GLADEWATER — An altar call seemed a good way to get ready for 2008 at one local church Sunday, when members of Abundant Life United Pentecostal Church distributed the first of 100 handmade prayer altars.

"What better way to position ourselves but to go into this new year repositioning ourselves to prayer," the Rev. Michael McGuire said, shortly before a Sunday night communion service that concluded with members and visitors invited to take home a gift filled with the mystery and promise of prayer.

Seventy short benches, or altars, filled nearly every spare aisle space in the Gladewater sanctuary, lighter wooden sides supporting camel-colored seats. The altars were patterned after one that late church member Dan Moody Watson kept in his home for decades.

"He said, 'That's where me and Mama talk to God,' " McGuire recalled Watson, who was buried in overalls with a little, red New Testament tucked into a pocket.

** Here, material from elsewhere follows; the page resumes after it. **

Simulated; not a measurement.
{"material": "amorphous As₁₉Ge₁₀Se₅₀Te₂₁", "family": "selector and phase-change alloys", "design": {"base": "Se", "second": "As", "second_percent": 19, "third": "Ge", "third_percent": 10, "fourth": "Te", "fourth_percent": 21}, "nominal_atomic_percent": {"As": 19.0, "Ge": 10.0, "Se": 50.0, "Te": 21.0}, "method": "One cell of this glass, which learned potentials quenched from the melt and DFT then relaxed. One cell's values scatter about the glass's. The melts were cooled under a load, which was chosen to bring six trial glasses near their measured densities. So fast a quench leaves more disorder than a real glass has, and the composition may really crystallise or unmix. VASP then calculated the cells in r²SCAN+rVV10 at one k-point, without spin. A cell counts as relaxed if no force is over 0.15 eV/Å. A learned potential proposes how the ions follow a strain or a field, and directions in which it slides are pinned. That can leave one cell's modulus a fifth too high. The moduli are Voigt's averages, an upper bound. Neighbours are counted within 0.4 Å of the sum of their covalent radii but not across four-membered rings, and their means are over the atoms. The mean bond length averages each kind of bond's median. The formation energy is from the elements' crystals and molecules, whose runs had their own cutoff and k-meshes, with no correction. The electrons' responses are plain r²SCAN's. The spectrum is of independent electrons on a finer mesh, with the empty bands raised by HSE06's shift. Tauc's line is fitted where α is 100,000 to 400,000 per cm. The index is at 1550 nm, from that spectrum alone. The index leaves out the defects' absorption, below the Tauc gap or under 0.25 eV in r²SCAN. A nearly gapless cell's index can be a fifth from the others'.", "check_against_measurements": {"summary": "Against measurements on chalcogenide films and glasses, this method's mean error, and its root-mean-square error in a change, were: density 3% low and 4% (32 cases, and 1 with no value); Young's modulus 14% low and 20% (32 cases); index 7% high and 11% (18 cases); dielectric constant κ 4% high and 24% (8 cases, and 2 with no value); Tauc gap 22% low and 29% (27 cases). Over amorphous materials of all sorts, they were 1% high and 2% for 50 bond lengths, and 1% high and 13% for 53 coordination numbers. Between like materials the Tauc gap did no better than predicting no change. There were too few cases to judge dielectric constant κ. No formation energy or thermal conductivity was compared.", "properties": {"density": {"bar": "met", "least_change_taken_as_resolved": "10%"}, "Young's modulus": {"bar": "missed, with an error in a change of 20%, against a bar of 13% and 44% for predicting no change", "least_change_taken_as_resolved": "22%"}, "refractive index": {"bar": "missed, with an error in a change of 11%, against a bar of 3.5% and 22% for predicting no change", "least_change_taken_as_resolved": "13%"}, "mean bond length": {"bar": "missed, with an error in a change of 2.7% among films, against a bar of 2% and 22% for predicting no change", "least_change_taken_as_resolved": "4%"}, "mean coordination number": {"bar": "missed, with an error in a change of 13% (15% among films), against a bar of 10% and 69% for predicting no change", "least_change_taken_as_resolved": "17%"}}, "failed": {"Tauc gap, between like materials": "an error in a change of 29%, against a bar of 9% and 24% for predicting no change"}}, "atoms_in_the_cell": {"As": 20, "Ge": 10, "Se": 51, "Te": 21}, "density_g_per_cm3": 4.591, "youngs_modulus_gpa": 16.777, "mean_coordination": 2.412, "mean_bond_length_angstrom": 2.477, "formation_energy_ev_per_atom": -0.034, "bulk_modulus_gpa": 12.556, "shear_modulus_gpa": 6.567, "failures": [], "structure_from_the_learned_potential": {"cubic_cell_side_angstrom": 14.688, "positions_angstrom": {"As": [[7.275, 5.629, 7.254], [13.095, 3.634, 2.338], [4.645, 10.357, 6.669], [2.717, 0.923, 2.414], [14.307, 8.508, 5.734], [10.105, 12.112, 2.773], [2.737, 12.67, 13.73], [5.888, 0.247, 3.781], [8.138, 5.403, 1.237], [0.414, 14.632, 2.488], [4.224, 1.424, 7.135], [6.2, 12.751, 12.801], [8.336, 9.283, 1.352], [9.986, 5.169, 2.81], [8.541, 4.494, 9.072], [13.891, 14.496, 8.361], [13.445, 8.548, 9.825], [6.247, 8.649, 5.831], [11.351, 10.418, 6.255], [10.748, 1.548, 8.226]], "Ge": [[2.897, 4.212, 2.461], [0.755, 6.925, 12.315], [13.319, 10.131, 3.167], [2.073, 5.891, 9.824], [8.459, 13.499, 9.553], [14.599, 0.386, 0.075], [11.875, 11.983, 9.646], [3.351, 6.806, 6.941], [0.748, 5.89, 1.095], [14.339, 11.727, 0.188]], "Se": [[5.169, 4.062, 1.836], [14.103, 12.742, 9.997], [7.209, 7.325, 2.337], [6.813, 8.67, 13.38], [1.593, 3.731, 0.514], [1.191, 12.439, 1.902], [8.594, 0.529, 7.85], [11.682, 9.891, 10.724], [4.055, 5.391, 8.734], [6.842, 14.35, 11.03], [11.345, 1.104, 5.892], [13.127, 7.142, 11.833], [6.921, 12.959, 4.766], [10.804, 3.103, 1.891], [2.105, 6.387, 2.999], [1.77, 0.166, 13.31], [6.719, 7.714, 8.215], [10.362, 8.193, 0.472], [10.266, 3.817, 7.582], [1.465, 7.671, 14.419], [13.123, 9.81, 0.833], [3.678, 14.001, 3.926], [9.189, 13.55, 4.568], [5.953, 1.939, 5.545], [0.33, 5.39, 8.243], [4.719, 13.759, 7.338], [4.862, 6.769, 5.168], [10.938, 12.44, 7.526], [2.305, 2.624, 4.097], [1.4, 5.644, 6.139], [9.333, 9.98, 3.506], [7.979, 11.444, 8.387], [9.329, 6.398, 14.105], [9.022, 6.304, 5.754], [13.003, 4.468, 4.606], [0.798, 9.893, 4.049], [13.095, 5.804, 1.242], [0.922, 13.924, 6.774], [12.352, 12.247, 3.768], [2.759, 9.069, 7.448], [4.66, 9.638, 3.642], [8.475, 4.312, 4.423], [10.388, 13.295, 10.962], [1.504, 4.706, 11.772], [3.918, 12.864, 11.677], [9.359, 2.504, 11.646], [12.348, 8.271, 4.301], [13.576, 10.396, 7.087], [12.858, 13.476, 14.375], [2.067, 8.1, 10.73], [0.993, 11.125, 13.022]], "Te": [[4.848, 10.035, 14.332], [9.661, 0.706, 13.485], [7.841, 0.965, 0.835], [12.246, 6.987, 7.981], [4.031, 2.449, 11.108], [4.853, 5.465, 14.336], [13.607, 2.196, 5.59], [12.869, 1.464, 11.414], [5.806, 11.155, 2.006], [5.86, 2.269, 9.043], [5.47, 0.183, 14.338], [9.448, 6.349, 10.691], [0.402, 1.693, 9.765], [8.362, 10.35, 12.189], [6.01, 4.033, 12.409], [2.616, 13.026, 8.518], [5.663, 10.683, 9.183], [11.225, 4.32, 11.448], [8.806, 12.029, 14.3], [10.022, 8.566, 7.728], [13.642, 2.6, 13.768]]}}, "structure_relaxed_by_dft": {"cubic_cell_side_angstrom": 14.783, "positions_angstrom": {"As": [[7.455, 5.658, 7.006], [13.233, 3.639, 2.395], [4.641, 10.504, 6.792], [2.845, 1.038, 2.433], [14.422, 8.623, 5.953], [10.17, 12.203, 2.886], [3.205, 12.926, 14.434], [6.054, 0.106, 3.593], [8.292, 5.481, 1.051], [0.492, 0.142, 2.519], [4.347, 1.291, 6.676], [6.536, 13.705, 13.012], [8.495, 9.393, 1.312], [10.104, 5.2, 2.677], [8.472, 4.404, 8.928], [13.918, 13.874, 8.604], [13.186, 8.586, 10.133], [6.295, 8.737, 5.982], [11.32, 10.397, 6.315], [10.732, 1.514, 8.336]], "Ge": [[3.036, 4.341, 2.299], [0.516, 6.861, 12.287], [13.469, 10.296, 3.341], [2.065, 5.967, 9.797], [8.261, 13.626, 9.567], [0.124, 0.343, 0.051], [11.53, 11.763, 9.932], [3.334, 7.02, 6.887], [0.769, 5.94, 1.013], [14.768, 11.779, 0.468]], "Se": [[5.282, 4.214, 1.564], [13.766, 12.337, 10.486], [7.39, 7.361, 2.228], [7.166, 8.81, 13.376], [1.669, 3.81, 0.417], [1.276, 12.659, 2.287], [8.642, 0.426, 7.788], [11.098, 9.602, 10.81], [4.234, 6.126, 8.901], [6.571, 14.753, 10.793], [11.73, 0.914, 6.156], [12.954, 7.089, 12.071], [6.952, 12.876, 4.696], [10.97, 3.123, 1.811], [2.191, 6.502, 2.855], [2.055, 0.056, 13.464], [6.886, 7.728, 8.123], [10.544, 8.317, 0.479], [10.216, 3.704, 7.451], [1.378, 7.668, 14.327], [13.467, 9.876, 1.02], [3.779, 14.169, 3.924], [9.204, 13.486, 4.781], [6.255, 1.826, 5.279], [0.532, 5.095, 8.196], [4.819, 13.826, 7.503], [4.883, 7.017, 5.116], [10.747, 12.304, 7.758], [2.484, 2.833, 4.028], [1.481, 5.716, 6.099], [9.421, 10.014, 3.493], [7.818, 11.39, 8.678], [9.529, 6.626, 14.073], [9.336, 6.393, 5.681], [12.99, 4.466, 4.663], [0.793, 10.158, 4.378], [13.228, 5.817, 1.3], [1.152, 13.262, 7.477], [12.425, 12.394, 3.877], [2.626, 9.279, 7.271], [4.211, 10.286, 3.393], [8.432, 4.452, 4.162], [10.104, 13.318, 11.1], [1.411, 4.701, 11.682], [4.458, 12.603, 12.408], [9.2, 2.3, 11.508], [12.521, 8.38, 4.429], [13.466, 10.425, 7.327], [13.283, 13.413, 14.454], [1.614, 8.173, 10.642], [1.713, 11.106, 13.756]], "Te": [[4.921, 9.37, 14.421], [9.462, 0.734, 13.551], [7.827, 1.705, 0.695], [12.463, 6.897, 8.112], [3.798, 2.528, 10.566], [4.912, 5.513, 14.087], [13.764, 2.373, 5.874], [12.742, 1.184, 11.609], [5.822, 10.977, 1.714], [5.69, 2.575, 8.53], [5.377, 0.924, 14.368], [9.278, 6.123, 10.766], [0.124, 1.228, 9.841], [8.324, 10.956, 12.446], [5.785, 4.109, 11.985], [2.919, 14.218, 9.149], [5.44, 10.694, 9.325], [11.081, 4.084, 11.461], [9.383, 12.014, 0.034], [10.151, 8.312, 7.662], [13.78, 2.448, 13.793]]}}, "run_times": ["melt and quench on a learned NEP in LAMMPS, and an anneal on PET-MAD-S 1.6, 6 runs (98 to 102 atoms): 708 to 998 s each on 4 vCPUs (AMD EPYC, Intel Xeon).", "r²SCAN+rVV10 relaxation in VASP, 6 runs (98 to 102 atoms): 731 to 2,361 s each on 16 vCPUs (AMD EPYC, Intel Xeon).", "r²SCAN response to a field in VASP, 4 runs (98 to 102 atoms): 1,142 to 2,662 s each on 16 vCPUs (AMD EPYC, Intel Xeon).", "r²SCAN+rVV10 force constants in VASP, 4 runs (98 to 102 atoms): 395 to 820 s each on 16 vCPUs (AMD EPYC, Intel Xeon).", "r²SCAN+rVV10 elastic constants in VASP, 6 runs (98 to 102 atoms): 688 to 2,914 s each on 16 vCPUs (AMD EPYC, Intel Xeon).", "HSE06 levels in VASP, 4 runs (98 to 102 atoms): 161 to 233 s each on 16 vCPUs (AMD EPYC, Intel Xeon).", "r²SCAN optical spectrum in VASP, 4 runs (98 to 102 atoms): 484 to 1,137 s each on 16 vCPUs (AMD EPYC, Intel Xeon)."]}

"The altar itself, we recognize, is just a piece of furniture. If we've got a place for our car, if we've got a place for clothes, if we've got a place for food — we don't really have a place in our homes that is set aside exclusively for prayer. If they will see the altar in the home, they will be prompted to prayer. I hope this will catch on and churches in this area will be prompted to do the same thing. Everything we believe in starts with prayer."

McGuire had been inspired by the simple object when he conducted Watson's funeral, where it took a prominent position beside the casket.

Watson's son, John, brought the original with him to church Sunday.

"It was pretty much the center of our home," he said, describing it as the place his father and mother, Mary Jane, would turn for guidance from above.

"Instead of trying to figure out something by himself, he would go to that altar first. This was a man that was very simple, and yet who felt impressed to do this."

McGuire challenged the assembly of about 140 people to start a wave of prayer that could cover the area as more join.

"I believe we can raise up a wall of prayer, like a standard at every home," McGuire said. "It's time that America wake up and realized there's power in prayer. East Texas needs a revival and an outpouring of the blessings of God."